8.10.2018
GAY RIGHTS IN 19TH-CENTURY BRITAIN
Set in 8,500 acres of land, the Kingston Lacy estate remains an imposing statement of wealth and grandeur in the Dorset countryside. Over the course of more than 350 years, seven generations of the Bankes family left their mark on the huge estate, transforming it from the two-storey red brick country house of the mid-17th century to the enormous Italian palazzo-style building we see today. Stepping into the cool stone hall, Italian and classical influences are everywhere - from red granite tables boasting carved shells, lizards and fruits, to huge marble columns in a Greek style.
Kingston Lacy owes its Italian grandeur to one owner in particular, William John Bankes, who inherited the house in 1834. The house became Bankes’ obsession and he soon set about remodelling it, employ-ing the services of fashionable architect Charles Barry, who clad the building’s exterior in Chilmark stone.

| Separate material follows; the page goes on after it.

Calculated properties

We ran hybrid DFT (HSE06) on VClF (space group C2/m) and found that its calculated band gap is 4.35 eV. We ran hybrid DFT (HSE06) on K2TlScF6 (space group R-3, no. 148) and found that its calculated band gap is 6.08 eV. We ran DFT (r2SCAN) on RbTl2NpF8 (space group I-4m2, no. 119) and found that its calculated band gap is 0.64 eV. When RbNdW2O8 (space group C2/c, no. 15) is calculated with hybrid DFT (HSE06) (remark: 4f levels left out), the calculated band gap is 5.30 eV. When MgNiSi2O6 (space group C2/c, no. 15) is calculated with hybrid DFT (HSE06), the calculated band gap is 5.90 eV. We ran DFT (r2SCAN) on Sr2GdIrO6 (space group C2/m, no. 12) and found that its calculated band gap is 0.00 eV. We ran hybrid DFT (HSE06) on LiGe2N3 (space group Cmc21, no. 36) and found that its calculated band gap is 4.38 eV. In the lab, it shows a band gap of 3.9 eV (powder, diffuse reflectance). When AuSn (space group I4/mmm, no. 139) is calculated with DFT (r2SCAN), the calculated band gap is 0.00 eV. Experimentally, AuSn (B8_1, P63/mmc) has a band gap of 0 eV (a metal, no gap). When Pd4Ga3 (space group R-3) is calculated with DFT (r2SCAN), the calculated band gap is 0.00 eV. We ran hybrid DFT (HSE06) on BaFeC (space group P4/nmm, no. 129) and found that its calculated band gap is 0.00 eV. When AcNpO4(OH)2 (space group P-1) is calculated with DFT (r2SCAN), the calculated band gap is 1.40 eV. When Y4N2Se2S (space group C2/m, no. 12) is calculated with hybrid DFT (HSE06), the calculated band gap is 2.38 eV. We ran DFT (r2SCAN) on BaSr(SeO4)2 (space group R-3, no. 148) and found that its calculated band gap is 4.79 eV. We ran hybrid DFT (HSE06) on LiPaBr6 (space group C2/m, no. 12) and found that its calculated band gap is 3.32 eV. We ran hybrid DFT (HSE06) on RbH2I3O9 (space group P1, no. 1) and found that its calculated band gap is 4.84 eV. We ran DFT (r2SCAN) on CaPtAg (space group Imma, no. 74) and found that its calculated band gap is 0.00 eV.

Bankes was fascinated by the culture and history of Italy and ancient Greece, and took much of his architectural and decorative inspiration for Kingston Lacy from both, including the grand marble staircase, based on one he had seen at the Palazzo Ruspoli in Rome. In 1812, Bankes set off on a grand tour of Europe and north Africa. This took him to Alexandria where he developed a deep love for ancient Egyptian history. Throughout his travels, Bankes sent objects and artwork back to Kingston Lacy, including a huge granite obelisk discovered by Bankes himself on an island in the Nile in 1815. The obelisk, which features the names of Ptolemy and Cleopatra, still stands on the southern lawn.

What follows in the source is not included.